=== Exercise objective ===
Within the data below, count the lines that include "filled" and give only the count.
───── Data in this exercise
First-principles data

At the TM level, tetragonal CrIr2Rh [P4/mmm] shows a calculated bandgap of 0.00 eV. According to HSE06, monoclinic MgGa2Se2S2 [C2] (on the lattice of MgAl2Se2S2) has a calculated bandgap of 2.70 eV. According to HSE06, Sc3ZrNi2 [P4/mmm] (on the lattice of Sc3ZrPd2) has a calculated bandgap of 0.00 eV. According to LDA, cubic Cu3Ga [Pm-3m] has a calculated bandgap of 0.00 eV. According to r²SCAN, monoclinic Co4Pd5Ni [P2/m] has a calculated bandgap of 0.00 eV. According to PBEsol+SOC, trigonal CsMoSO6 [P312] has a calculated bandgap of 0.00 eV. According to M11, Ga2SbAs [Cmmm] (remark: doubtful: a label or description may not fit the structure that was computed) has a calculated bandgap of 4.56 eV. When GaAs0.5Sb0.5 (alloy, F-43m) is measured, the band gap is 0.81 eV. At the HSE06 level, tetragonal IrCuO4 [I4_1md] shows a calculated bandgap of 0.00 eV. According to GW (G₀W₀@PBE), orthorhombic SrTiO3 (strontium titanium oxide) [Amm2] has a calculated bandgap of 3.43 eV. When SrTiO3 (Pm-3m) is measured, the band gap is 3.2 eV (powder, photoelectrochemical photocurrent spectrum). At the PBEsol level, Sr2CaGa2As4 [C2/m] (-3.6% biaxial strain in the (001) plane) shows a calculated bandgap of 0.00 eV. According to HSE06+D3, orthorhombic BNH5Br [Cmc2_1] has a calculated bandgap of 6.46 eV. At the B1WC level, orthorhombic Ag2SbScSe4 [Ama2] shows a calculated bandgap of 0.85 eV. According to rVV10, triclinic C18H12Br4 [P-1] (+2.4% biaxial strain in the (001) plane, other dimensions held) has a calculated bandgap of 1.28 eV. According to HSE06, tetragonal LiNbIrAl [P4_2/mmc] has a calculated bandgap of 0.00 eV. According to N12, monoclinic Sc6Bi2SbS3 [C2/m] has a calculated bandgap of 0.00 eV. At the rVV10 level, monoclinic TeSe2 [C2] shows a calculated bandgap of 0.37 eV.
Computed values

crystal; space group; system; method; result; measured
ScPd5Sn; P4/mmm; -; r2SCAN+rVV10; "density ρ 9.77 g/cm3; energy relative to competing phases 24 meV/atom; atomisation energy per atom 4.98 eV per atom; density of states at the Fermi level 0.21 per eV per atom"; -
LaRuGa₂; Pnma, orthorhombic; -; r2SCAN; "density ρ 7.92 g/cm3; energy relative to competing phases -18 meV/atom; atomisation energy per atom 4.62 eV per atom; density of states at the Fermi level 0.22 per eV per atom"; -
FeSi-type OsSi; P213; -; r2SCAN; "density ρ 13.46 g/cm3; energy relative to competing phases -2 meV/atom; atomisation energy per atom 6.77 eV per atom"; density = 13.71 g/cm³ (FeSi type)
scheelite ErVO₄; -; -; r2SCAN; "density ρ 6.80 g/cm3; energy relative to competing phases 23 meV/atom"; -
Sc₆CuAl₃; P2₁/m, monoclinic; -; r2SCAN; "density ρ 3.44 g/cm3; energy relative to competing phases 51 meV/atom; atomisation energy per atom 4.22 eV per atom; density of states at the Fermi level 0.74 per eV per atom"; -
ZnSnF₄; Pnna, orthorhombic; -; r2SCAN+rVV10; "density ρ 5.32 g/cm3; energy relative to competing phases 23 meV/atom; atomisation energy per atom 3.96 eV per atom"; -
Ho₅S₇; C2/m, monoclinic; -; r2SCAN; "density ρ 6.49 g/cm3; energy relative to competing phases 3 meV/atom; density of states at the Fermi level 0.11 per eV per atom"; -
AgBi3Ta12O36; P1; -; r2SCAN; "density ρ 8.58 g/cm3; atomisation energy per atom 6.68 eV per atom"; -
BaAlBO₄; Cm, monoclinic; -; r2SCAN; "density ρ 4.19 g/cm3; energy relative to competing phases 26 meV/atom; atomisation energy per atom 6.40 eV per atom"; -
MoSbOF₉; P2₁/c, monoclinic; -; r2SCAN+rVV10; "density ρ 3.96 g/cm3; energy relative to competing phases -8 meV/atom; atomisation energy per atom 4.18 eV per atom"; -
Ta₇Nb₈PtC₁₆; P1̄, triclinic; -; r2SCAN; "density ρ 11.08 g/cm3; energy relative to competing phases 150 meV/atom; atomisation energy per atom 7.84 eV per atom; density of states at the Fermi level 0.33 per eV per atom"; -
orthorhombic NaTaO₃; Pnma, orthorhombic; -; r2SCAN; "density ρ 7.15 g/cm3; energy relative to competing phases -56 meV/atom; atomisation energy per atom 6.41 eV per atom"; density = 7.127 g/cm³ (single crystal)
Ti₁₆H; P3̄m1, trigonal; spin-restricted; r2SCAN; "density ρ 4.58 g/cm3; atomisation energy per atom 4.56 eV per atom; density of states at the Fermi level 0.909 per eV per atom"; -
Zr₂TiSiO₈; P2, monoclinic; -; r2SCAN; "density ρ 5.02 g/cm3; energy relative to competing phases 193 meV/atom; atomisation energy per atom 6.91 eV per atom"; -
cubic Ba₂CaWO₆; -; -; r2SCAN+U; "density ρ 6.65 g/cm3; energy relative to competing phases -69 meV/atom"; -
Y2FeAl3; R-3m; -; r2SCAN; "density ρ 4.48 g/cm3; energy relative to competing phases 23 meV/atom; atomisation energy per atom 4.38 eV per atom; density of states at the Fermi level 0.65 per eV per atom"; -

Computed values

| Crystal | Case | Theory | Remark | Shortest bond from adsorbate N to surface Ge [Å] | Largest change in Ta-N bond length on adsorption [Å] | Largest change in C-N bond length on adsorption [Å] | Largest change in C-H bond length on adsorption [Å] |
|---|---|---|---|---|---|---|---|
| Ta(NMe2)5 adsorbed on bare Ge(100), with buckled dimers (p(2×2)) | not dissociated, surface concentration 0.78E14 cm-2 | r2SCAN+rVV10 | partly dissociated, with a bond stretched by over 18%; at best metastable, as a reacted form is lower in r2SCAN+rVV10 | 2.07 | 0.401 | 0.038 | -0.014 |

First-principles data

[r²SCAN+rVV10] CuTe₂Se₂ in C2/c: electrons per atom (filled shells, Se 4p) = 4.5, band centre from the Fermi level (filled shells, Se 4p) = -3.11 eV
[r²SCAN] ZnRu₂Sb in Fm-3m: electrons per atom (filled shells, Sb 5p) = 3.2, band centre from the Fermi level (filled shells, Sb 5p) = -5.00 eV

At the PBEsol+SOC level, tetragonal SrFe2P2 (I4/mmm) shows a D(E) averaged from about 0.2 eV below to about 0.2 eV above E_F of 0.469 states/eV per atom.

First-principles data

Within DFT (r2SCAN), CuGeC in P3 is found to have a formation energy of 0.07 eV per atom.
Within DFT (r2SCAN), Ba₂SrGe₂ in C2/c is found to have a volume of 37.2 Å³ per atom.
rock-salt AgBr was studied in DFT (r2SCAN), where its bulk modulus equals 45 GPa. When AgBr (Fm-3m) is measured, the bulk modulus is 40.6 GPa (rock salt, 298 K, adiabatic, ultrasonic pulse).
Cs5AuSn4 in I-4 was studied in DFT (r2SCAN), where its formation energy equals -0.37 eV per atom.
Within r2SCAN+U, NiV₂O₅ in Amm2 is found to have a volume of 11.5 Å³ per atom.
Within DFT (r2SCAN), AlHf3N5 in Pm is found to have a magnetic moment of 0.00 μB per atom.
Within r2SCAN+U+rVV10, BiCoGaO₆ in P2₁ (remark: the magnetic order is undecided) is found to have a magnetic moment of 0.06 μB per atom.
Within r2SCAN+U+rVV10, MnSnVO6 in Pbcn is found to have a volume of 10.6 Å³ per atom.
──────────
=== Solved exercise ===
2